Typhoon 6

Yellow Earth Theatre
Greenwich Theatre
(2009)

Typhoon 6 logo

At the Greenwich Theatre this week Yellow Earth Theatre has been staging its sixth annual Typhoon Play-reading Festival showcasing contemporary East Asian theatre writing. It attracts work both from the countries of East Asia and from those of East Asian origin who are part of the world diaspora. This year brings plays from China, Singapore, Vietnam, America and the UK.

As well as the play readings themselves the festival opened on Sunday with a story-telling session for the young and an opportunity to meet Philippe Cherbonnier and Jonathan Man, Co-Artistic Directors of Yellow Earth, and listen to live music from Tsukasa Kataoka in the bar. On other nights there are pre-show talks on Yellow Earth's educational and outreach work, on the relationship between writing for theatre and writing for radio and TV, a look at British East Asian experience from the viewpoint of women, refugees, lesbians and gays and a consideration of British East Asian role models in the arts and media. Each evening after the show there are post-show talks with members of the creative teams, comedy performances and DJs spinning the latest East Asian sounds.

Unable to fit in the whole festival I sampled Tuesday's offering: a double bill directed by Philippe Cherbonnier, the first of which came from Canada, the second from a Hong Kong Chinese resident in Britain. The plays run about 40 minutes and 50 minutes and both are presented as works in progress not as final scripts.

Filial by David Yee, actor and associate artistic director of Asian Canadian theatre company fu-GEN, is a two hander that presents a meeting between a father and his estranged, pistol-wielding son that reruns their encounter some half dozen times, on each occasion making changes to its development and outcome, succeeding versions revealing more detail about their story. In Larkin's words 'they fuck you up your mum and dad' and in this series of tense confrontations, the son keeps giving his single-parent father just 15 minutes to answer the charge that it is he who is responsible for the boy's fucked-up life.

Even though holding scripts and in this token staging the actors grasped the opportunities offered. Gradually escalating his performance, Jay Oliver Yip as the son and Jamie Zubarie as the gentle natured father, who has a scene of drug-induced bemusement that adds a welcome lighter touch, gave this a dramatic tension. There are perhaps too many repetitions and re-runs without adding enough new twists or material to entirely hold the interest. I found mine waning - and then came the drugged version which re-concentrated attention. It is a piece that arouses thoughts about parental and filial responsibilities without itself exploring them very deeply. A little shorter it would make a splendid curtain-raiser for a programme of short plays.
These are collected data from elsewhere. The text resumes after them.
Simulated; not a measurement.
{"formula": "AgBi4S7", "space_group": "Cm", "property": "lattice thermal conductivity", "of": {"temperature_K": 300}, "method": {"name": "harmonic phonons by finite displacements in r²SCAN+rVV10", "program": "Our DFT code for the forces and phonopy 4.13 for the interpolation, with our own scripts for the force constants and sums", "known_error": "In our tests of r²SCAN, 11 of 136 crystals with a measured structure had an imaginary mode, and in 7 crystals whose lowest mode was at 20i to 73i cm⁻¹, VASP's lay within 9 cm⁻¹ of it."}, "notes": ["The electrons are smeared by 0.15 eV, which weakens any anomaly that comes from the Fermi surface.", "In a metal an imaginary mode can depend on the functional: in our test on a compound without moments, one of about 70i cm⁻¹ in r²SCAN was a real 75 in PBEsol.", "The k-points can move a metal's low modes far: in our tests a denser mesh raised one by half in one metal, and made a large imaginary one real in another.", "Wavevectors q are in the reciprocal axes of the conventional cell.", "The vibrations are calculated without spin–orbit coupling, which can shift them with such heavy atoms."], "structure": {"cell": {"a": 13.027, "b": 3.975, "c": 11.762, "beta": 105.43}, "sites": [["Ag", "2a", 0, 0, 0], ["Bi", "2a", 0.0961, 0, 0.4267], ["Bi", "2a", 0.2437, 0, 0.8641], ["Bi", "2a", 0.4074, 0, 0.5913], ["Bi", "2a", 0.7652, 0, 0.1775], ["S", "2a", 0.06, 0, 0.6441], ["S", "2a", 0.1242, 0, 0.1955], ["S", "2a", 0.3762, 0, 0.075], ["S", "2a", 0.4396, 0, 0.3767], ["S", "2a", 0.6328, 0, 0.96], ["S", "2a", 0.7548, 0, 0.4769], ["S", "2a", 0.8687, 0, 0.8071]], "relaxed_in": "r²SCAN+rVV10", "starting_structure": "a calculated one from the Alexandria database"}, "values": {"conductivity_W_per_m_K": null}, "ground_state": {"method": "r²SCAN+rVV10", "program": "our DFT code", "energy_above_hull_meV_per_atom": 46, "magnetic_order": "none"}, "notes_on_the_results": {"notes": ["No conductivity was calculated, since the Boltzmann equation needs every phonon to be real.", "There are imaginary modes at 3 of the 6 wavevectors that were calculated. The lowest calculated mode is 14i cm⁻¹ at q = (0, 0, 1/2). It has 78% of its kinetic energy on Bi and 15% on S, and moves the atoms mostly along b. Bi moves furthest. So the crystal, as calculated, would probably distort at 0 K, unless zero-point motion prevents it. Heat can make such a structure stable, which harmonic phonons can't show.", "The remaining notes are on the crystal's structure and ground state.", "The ground state's Fermi level lies about 0.4 eV below a gap of about 0.9 eV, with 1 hole between them for every 12 atoms."]}, "run_times": {"this_property": ["Our DFT code, r²SCAN+rVV10 single point, 266 runs: from 12 s (12 atoms, 256 k-points) to 4.2 min (24 atoms, 264 k-points) on 16 vCPUs, summing to 6.7 h.", "phonopy, phonon spectrum and thermal properties from given force constants (12 atoms): 2 s on 4 vCPUs (AMD EPYC).", "phonopy, phonon density of states from given force constants (12 atoms): 1 s on 4 vCPUs (AMD EPYC).", "Together these used 107 vCPU-hours."]}}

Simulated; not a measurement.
{"formula": "PtBi3", "space_group": "Im-3", "property": "Bader charges", "method": {"name": "r²SCAN+rVV10, with Bader's analysis of the density", "program": "our DFT code", "known_error": "In our tests on over 100 crystals, our DFT code's and VASP's mean charges of an element differed by 0.01 e in the median, and by about 0.3 e at most, in perchlorates, where our DFT code's match a calculation with all the electrons."}, "notes": ["A Bader charge is not an oxidation state: in a salt it's usually smaller, and in an alloy it also counts how the atoms share the space.", "Our own script averages the atoms' charges, and gives any maximum of the density on a bond between two like atoms of a non-metal or metalloid to those atoms.", "Electrons between the atoms, as in an electride, count as an atom's unless the density has a maximum there.", "The values leave out spin–orbit coupling."], "values": {"mean_charges_e": {"Pt": -0.85, "Bi": 0.28}, "mean_basin_volumes_Å3": {"Pt": 24.8, "Bi": 31.3}}, "structure": {"cell": {"a": 9.854}, "sites": [["Pt", "8c", 0.25, 0.25, 0.25], ["Bi", "24g", 0, 0.1567, 0.3381]], "relaxed_in": "r²SCAN+rVV10", "starting_structure": "a calculated one, made by putting other elements into a structure from the Materials Project or the Crystallography Open Database and relaxing it with the learned potential PET-OMat"}, "ground_state": {"method": "r²SCAN+rVV10", "program": "our DFT code", "energy_above_hull_meV_per_atom": 56, "magnetic_order": "none"}, "run_times": {"this_property": ["Our DFT code, r²SCAN+rVV10 single point with Bader charges (16 atoms, 6×6×6 k-mesh): 13 s on 16 vCPUs (AMD EPYC)."]}}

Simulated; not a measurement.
{"formula": "Y3MnIn3Ge2", "space_group": "P-62m", "property": "plasma frequency and Fermi velocity", "method": {"name": "r²SCAN", "program": "The DFT code and BoltzTraP2 26.3.1", "known_error": "In our tests on 28 metals, its plasma frequencies missed the measured ones by 13% in the median and were mostly too high, most of all in the magnets Fe and FeSn, at 1.7 and 2.6 times the measured."}, "notes": ["BoltzTraP2 interpolated the bands from 126 irreducible k-points. The sums over the Fermi surface are at 300 K, without spin–orbit coupling. The plasma frequency is Drude's, unscreened. All electrons are taken to have one mean free path λ, which isn't calculated. Correlations that make electrons heavier are left out.", "These are the figures of the magnetic order that is given, and can change much with that order.", "The remaining notes are on the crystal's structure and ground state.", "r²SCAN can give a metal moments that are too large, or that the real one lacks, and can choose the wrong order."], "values": {"plasma_frequency_eV": 1.82, "rms_fermi_velocity_1e5_m_per_s": 2.29, "resistivity_times_mean_free_path_1e-16_ohm_m2": 38.6, "lowest_plasma_frequency_eV": 1.68, "highest_plasma_frequency_eV": 2.08, "resistivity_times_mean_free_path_along_best_axis_1e-16_ohm_m2": 31.7, "resistivity_times_mean_free_path_along_worst_axis_1e-16_ohm_m2": 43.4}, "structure": {"cell": {"a": 7.402, "c": 4.241}, "sites": [["Y", "3f", 0.4108, 0, 0], ["Mn", "1a", 0, 0, 0], ["In", "3g", 0.7542, 0, 0.5], ["Ge", "2d", "1/3", "2/3", 0.5]], "relaxed_in": "r²SCAN", "starting_structure": "a calculated one from the Alexandria database"}, "ground_state": {"method": "r²SCAN", "program": "dft", "energy_above_hull_meV_per_atom": 47, "magnetic_order": "antiferromagnetic"}, "notes_on_the_results": {"notes": ["The plasma frequency is 1.68 eV in the ab plane and 2.08 along c, with a root mean square of 1.82. On their own k-mesh, these sums have 0.54 states per eV and atom at the Fermi level.", "The resistivity times λ is 43.4 × 10⁻¹⁶ Ω m² in the ab plane and 31.7 along c, with a harmonic mean of 38.6."]}, "run_times": {"this_property": ["r²SCAN single point with band energies, 5 runs (18 atoms, 294 k-points, spin-polarised): from 35 s (bands at 32 k-points) to 3.2 min (bands at 320 k-points) on 16 vCPUs (Intel Xeon), summing to 8.8 min.", "BoltzTraP2, band interpolation and Boltzmann transport, 3 runs (18 atoms): from 4 s (16 bands, 32 irreducible k-points) to 5 s (16 bands, 126 irreducible k-points) on 4 vCPUs (AMD EPYC), summing to 13 s.", "Together these used 2.4 vCPU-hours."]}}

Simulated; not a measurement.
{"formula": "Cu3TaTe4", "space_group": "P-43m", "property": "electronic permittivity and Born charges", "method": {"name": "HSE06 perturbation theory, with the ions held, on the structure from r²SCAN+rVV10", "program": "dft", "known_error": "In our tests of HSE06 on 19 crystals without moments, the electronic permittivity was typically 2% from the measured one, and at worst 35% too low."}, "notes": ["The indices and the reflectance, at normal incidence, hold well below the gap and above the vibrations, and the polarisability is by Clausius and Mossotti's relation.", "Tensors have x along a and y in the plane of a and b, and a Born tensor is that of the atom at its site's listed position, with a row for each direction of the field.", "The structure's stability wasn't tested in HSE06.", "The values leave out spin–orbit coupling.", "The remaining notes are on the crystal's structure and ground state.", "r²SCAN+rVV10 puts Cu's and Ag's filled d levels too high, so such a compound's gap is typically 0.6 to 1.1 eV too narrow, and can close."], "caution": "Some of these results are doubtful; see the notes after them.", "values": {"electronic_permittivity": 7.98, "refractive_index": 2.82, "principal_refractive_indices": [2.824, 2.824, 2.824], "birefringence": 0.0, "reflectance_below_the_gap": 0.228, "electronic_polarisability_Å3_per_formula_unit": 34.3, "electronic_permittivity_tensor": [[7.98, 0, 0], [0, 7.98, 0], [0, 0, 7.98]], "born_charges_e": [{"site": "Cu", "mean": 0.2, "tensor": [[0.27, 0, 0], [0, 0.17, 0], [0, 0, 0.17]]}, {"site": "Ta", "mean": 1.45}, {"site": "Te", "mean": -0.51, "tensor": [[-0.51, -0.56, -0.56], [-0.56, -0.51, -0.56], [-0.56, -0.56, -0.51]]}]}, "structure": {"cell": {"a": 5.902}, "sites": [["Cu", "3c", 0, 0.5, 0.5], ["Ta", "1b", 0.5, 0.5, 0.5], ["Te", "4e", 0.2408, 0.2408, 0.2408]], "relaxed_in": "r²SCAN+rVV10", "starting_structure": "a calculated one from the Materials Project"}, "ground_state": {"method": "r²SCAN+rVV10", "program": "dft", "energy_above_hull_meV_per_atom": 0, "magnetic_order": "none"}, "notes_on_the_results": {"notes": ["Where the gap without exact exchange is narrow or closed, as it is here, HSE06's electronic permittivity can be far off."]}, "run_times": {"this_property": ["HSE06 single point (8 atoms, 3×3×3 k-mesh): 19 s on 16 vCPUs (Intel Xeon).", "HSE06 DFPT permittivity and Born charges with their ground state (8 atoms, 3×3×3 k-mesh, 8×8×8 k-mesh for the field's response in a reduced basis, 2×2×2 k-mesh for the exact exchange in that response): 8.1 min on 16 vCPUs (AMD EPYC).", "Together these used 2.2 vCPU-hours."]}}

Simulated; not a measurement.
{"formula": "MgRhSb", "space_group": "Pnma", "property": "electric field gradients and quadrupole couplings", "method": {"name": "r²SCAN", "program": "dft", "known_error": "In our tests on 74 crystals, 83 quadrupole couplings of various elements lay typically 10% from the measured ones, and within 25% four times in five, though small ones can be far off."}, "notes": ["The gradients are for atoms at rest. Vzz is the tensor's principal value of largest size. A coupling is the size of eQVzz/h, for the isotope's tabulated quadrupole moment Q (Stone, IAEA, INDC(NDS)-0833, 2021).", "Spin–orbit coupling is left out, which can move the gradients at and beside Sb. In our tests it moved some heavy elements' by next to nothing, and Bi's in Bi₂Se₃ by over half."], "caution": "Some of these results are doubtful; see the notes after them.", "structure": {"cell": {"a": 7.042, "b": 4.532, "c": 7.279}, "sites": [["Mg", "4c", 0.0237, 0.25, 0.2064], ["Rh", "4c", 0.3605, 0.25, 0.9507], ["Sb", "4c", 0.2269, 0.25, 0.6107]], "relaxed_in": "r²SCAN", "starting_structure": "a calculated one from the Alexandria database"}, "values": {"sites": {"Mg": {"Vzz_1e21_V_per_m2": -1.54, "asymmetry": 0.7, "isotope": "25Mg", "quadrupole_coupling_size_MHz": 7.39, "highest_NQR_line_MHz": 2.06}, "Rh": {"Vzz_1e21_V_per_m2": 6.46, "asymmetry": 0.53}, "Sb": {"Vzz_1e21_V_per_m2": 9.38, "asymmetry": 0.43, "Vzz_axis": "at 49° to its shortest bond (to Rh)", "isotope": "121Sb", "quadrupole_coupling_size_MHz": 123, "highest_NQR_line_MHz": 35.7}}}, "ground_state": {"method": "r²SCAN", "program": "dft", "energy_above_hull_meV_per_atom": 88, "magnetic_order": "none"}, "notes_on_the_results": {"notes": ["By Löwdin's projections, Sb's p orbital along the axis of Vzz holds 1.31 electrons, and the two across it 1.32 each on average. These counts move charge from anions to cations, so they compare only between sites with like neighbours, and to about 0.03 electron. In our tests an imbalance of under 0.2 electron followed the gradient poorly.", "At Mg and Rh, a coarser mesh of k-points may change the gradient by up to a quarter, or by 0.04 × 10²¹ V/m² where it is small.", "The remaining notes are on the crystal's structure and ground state.", "Another structure of this formula, one from OQMD in space group F-43m, lies 57 meV per atom below the crystal."]}, "run_times": {"this_property": ["r²SCAN single point with electric field gradients, 2 runs (12 atoms): 17 s (400 k-points) and 19 s (840 k-points) on 16 vCPUs (Intel Xeon).", "r²SCAN single point (12 atoms, 400 k-points): 17 s on 16 vCPUs (Intel Xeon).", "Together these used 14 vCPU-minutes."]}}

The Two of Us by Simon Wu, a writer who has already had plays produced in London and Hong Kong, on BBC radio and on TheatreVoice and been awarded support by the Peggy Ramsay Foundation, is in effect a 40-minute monologue, performed here by Ashley Alyman. It uses the recording of a video message as a device to rationalise direct address to the audience by a young man who says he is Sam, a twin whose brother Eric is so identical that no one can tell which is which. Their links are very close and there is a strong bond between them. They sometimes pretend to be the other, even sharing a girlfriend without the girl realising she is sleeping with a different brother. But such strong love has its opposite. In any close and passionate relationship frustration can make the much loved the target on which to release hate and vent jealousy and so it is with these two twins.

It demands a great deal of a single performer to hold attention with such a long monologue. In production this might be made a little easier by some passages which are presented as video inserts and which appear to feature the other brother, Eric, but is it really he? Although the play describes rather than actually staging its dramatic incidents, Wu's skilfully contrived script soon has us wondering which brother it is actually talking to us - and is it always the same one? Are we really to believe that one twin actually kills the other? Whose blood does the speaker see reflected in a mirror? The man himself begins to be unsure which of the twins he is.

The script gives us no idea for whom the video message is intended and Cherbonnier's direction has the actor moving well out of range of the camera on which it is being recorded. Is this a message or simply an excuse to show a man reasoning with himself? -- a man who may be descending into madness.

Wu's stage directions describe a set with a multiplicity of mirrors, some facing each other so that an image is repeated to infinity, which would give an endless replication of the single person on the stage. Although in its present form the play seems to suggest there are actual twins there is a sense in which this is also an exploration of two sides of a single personality, one in conflict with the other, or the multiplicity of possible patterns a person may chose to follow. It is an intellectual concept rather than a dramatic one but Wu has given it a structure that can be staged theatrically.